**Activity**
In the records below, begin at the line that has "When Cr2F2Na2O3 in" and stop after the line that has "We ran DFT-PBE on AlBi2FeO6"; quote those lines verbatim and nothing more.

**Stored data entries**

DFT results

r2SCAN+U predicts that olivine MnPO₄ has a nearest neighbours (P–O) of 1.53 Å and a nearest neighbours (Mn–O) of 1.86 Å.
r2SCAN gives orthorhombic Rb₂TiO₃ (Cmce) a nearest neighbours (Ti–O) of 1.77 Å and a nearest neighbours (Rb–O) of 2.85 Å.
r2SCAN predicts that orthorhombic Ge(PO₄)F (Pnma) has a nearest neighbours (P–O) of 1.53 Å, a nearest neighbours (Ge–O) of 1.82 Å and a nearest neighbours (Ge–F) of 1.90 Å.
r2SCAN+U predicts that monoclinic Mn₂VO₃(PO₄) (Cm) has a nearest neighbours (P–O) of 1.53 Å, a nearest neighbours (V–O) of 1.70 Å and a nearest neighbours (Mn–O) of 2.07 Å.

We ran rev-vdW-DF2 on Co3Fe in P4/mmm, tetragonal (-1% biaxial strain in the (001) plane) and found that its total magnetic moment per atom is 1.78 μB per atom.
When NbO8TiV2 in Cmmm, orthorhombic (-0.5% uniaxial strain along [100]) is calculated with DFT-PBE, the total magnetic moment per atom is 0.25 μB per atom.
When NiO2Zn in P-4m2, tetragonal is calculated with DFT-PBE (remark: not the ground state), the total magnetic moment per atom is 0.00 μB per atom.
When La3NiO6 in Cmc2_1, orthorhombic is calculated with DFT-r2SCAN, the total magnetic moment per atom is 0.30 μB per atom.
We ran DFT-PBEsol on LiMnO2 in Fddd, orthorhombic (-2.25% biaxial strain in the (001) plane, other dimensions held) and found that its total magnetic moment per atom is 0.00 μB per atom.
We ran DFT-r2SCAN on CrFMg3O4 in I4/mcm, tetragonal and found that its total magnetic moment per atom is 0.00 μB per atom.
When CsF6MgV in Imma, orthorhombic is calculated with DFT-r2SCAN, the total magnetic moment per atom is 0.22 μB per atom.
When Cr2F2Na2O3 in C2/m, monoclinic is calculated with PBE+U, the total magnetic moment per atom is 0.67 μB per atom.
We ran DFT-PBE on O8TaTiV2 in Pm, monoclinic and found that its total magnetic moment per atom is 0.25 μB per atom.
We ran DFT-PBE on CoFe2 in I4/mmm, tetragonal (remark: not the ground state) and found that its total magnetic moment per atom is 1.86 μB per atom.
We ran DFT-PBE on AlBi2FeO6 in P4/mmm, tetragonal and found that its total magnetic moment per atom is 0.24 μB per atom.
We ran DFT-PBE on Mn2SiGe in P21 (+2.25% shear strain between [100] and [010]) and found that its total magnetic moment per atom is 0.51 μB per atom. As measured, unstrained MnSi0.5Ge0.5 (alloy, B20 cubic chiral, P213) has a saturation moment per atom of 0.5 μB (high-field magnetization).
When Ag4FeO16V7 in Pm, monoclinic is calculated with DFT-r2SCAN, the total magnetic moment per atom is 0.54 μB per atom.
When C2MgMnO6 in R-3, rhombohedral is calculated with DFT-PBE, the total magnetic moment per atom is 0.50 μB per atom.
When AgF6MnRb2 in Fm-3m, cubic is calculated with DFT-PBEsol, the total magnetic moment per atom is 0.40 μB per atom.
When CoFeNiPt in Pmmm, orthorhombic is calculated with DFT-PBEsol, the total magnetic moment per atom is 1.39 μB per atom. When Fe0.25Co0.25Ni0.25Pt0.25 (alloy, Fm-3m) is measured, the saturation moment per atom is 1.456 μB (50 K, isothermal magnetization curve).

DFT results

| formula | space group | case | theory | remark | result | observed |
|---|---|---|---|---|---|---|
| CaYCu2Ga4 | Amm2 | - | PET-MAD-S 1.6 (machine-learned potential) | - | shear modulus (Hill average) 44.46 GPa; Young's modulus (Hill average) 111.5 GPa; Poisson's ratio (Hill average) 0.254; longitudinal speed of sound in a polycrystal 4.647 km/s; transverse speed of sound in a polycrystal 2.669 km/s; elastic Debye temperature 338.1 K | - |
| Sr2ScNbO6 | P4/mbm | - | TPSS | doubtful: it includes the strain energy of another functional's geometry | energy relative to the I4/m order 57.66 meV/atom | - |
| TeBiCl | P3m1 | - | HSE06+D3 | - | calculated band gap 2.0 eV | TeBiCl (polar hexagonal layered, P63mc): band gap = 0.7 eV (optical spectroscopy) |
| Co4Ag3 | R-3m | - | DFT-PBEsol | - | volume 13 Å³/atom | - |
| Zr4AgIn3 | P4/mmm | - | SevenNet-0 (machine-learned potential) | - | volume 22 Å³/atom | - |
| CaIn5O8 | F-43m | 15 GPa | DFT-PBEsol | - | volume 13 Å³/atom | - |
| Hf2NbS5Te | Cm | -1% [100] uniaxial strain | r2SCAN+D3(BJ) | - | longest distance from S to its first shell of neighbours 2.543 Å; mean transverse strain 0.173 % | - |
| MgAgInSe2S | P1 | - | DFT-HSE06 | - | calculated band gap 1.2 eV | - |
| Sr2CaRuO6 | I4/m | (001) plane strained biaxially by -1.6% | PBEsol+DMFT | - | largest lasting moment of a d shell in the paramagnet 1.438 μB; largest instantaneous moment of a d shell 2.087 μB | - |
| Ta3Pd | Cmmm | - | rev-vdW-DF2 | - | density of states within about 0.2 eV of the Fermi level 0.970 states/eV per atom; mean Fermi velocity 3.944 10⁵ m/s | - |
| Cs2MnF4 | I4/mmm | - | DFT-PBEsol | - | bulk modulus 35 GPa | - |
| Ba4Pd | Fdd2 | - | SG4 | - | density of states within about 0.2 eV of the Fermi level 0.879 states/eV per atom | - |
| SrRuO3 | Imma | (010) plane strained biaxially by +2% | DFT-r2SCAN | doubtful | energy relative to the unstrained cell 10.83 meV/atom | - |
| WCu8 | I4/mmm | in the WNi8 lattice | DFT-PBEsol | - | calculated band gap 0.0 eV | - |
| SbAs | C2/c | - | DFT (LDA) | doubtful: it includes the strain energy of another functional's geometry | energy relative to the Imm2 order 44.06 meV/atom | - |
| U2Cu4Bi5 | I4/mmm | - | r2SCAN+SOC | not the ground state | net moment 0.4 μB/atom | - |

**Solution to the exercise**
When Cr2F2Na2O3 in C2/m, monoclinic is calculated with PBE+U, the total magnetic moment per atom is 0.67 μB per atom.
We ran DFT-PBE on O8TaTiV2 in Pm, monoclinic and found that its total magnetic moment per atom is 0.25 μB per atom.
We ran DFT-PBE on CoFe2 in I4/mmm, tetragonal (remark: not the ground state) and found that its total magnetic moment per atom is 1.86 μB per atom.
We ran DFT-PBE on AlBi2FeO6 in P4/mmm, tetragonal and found that its total magnetic moment per atom is 0.24 μB per atom.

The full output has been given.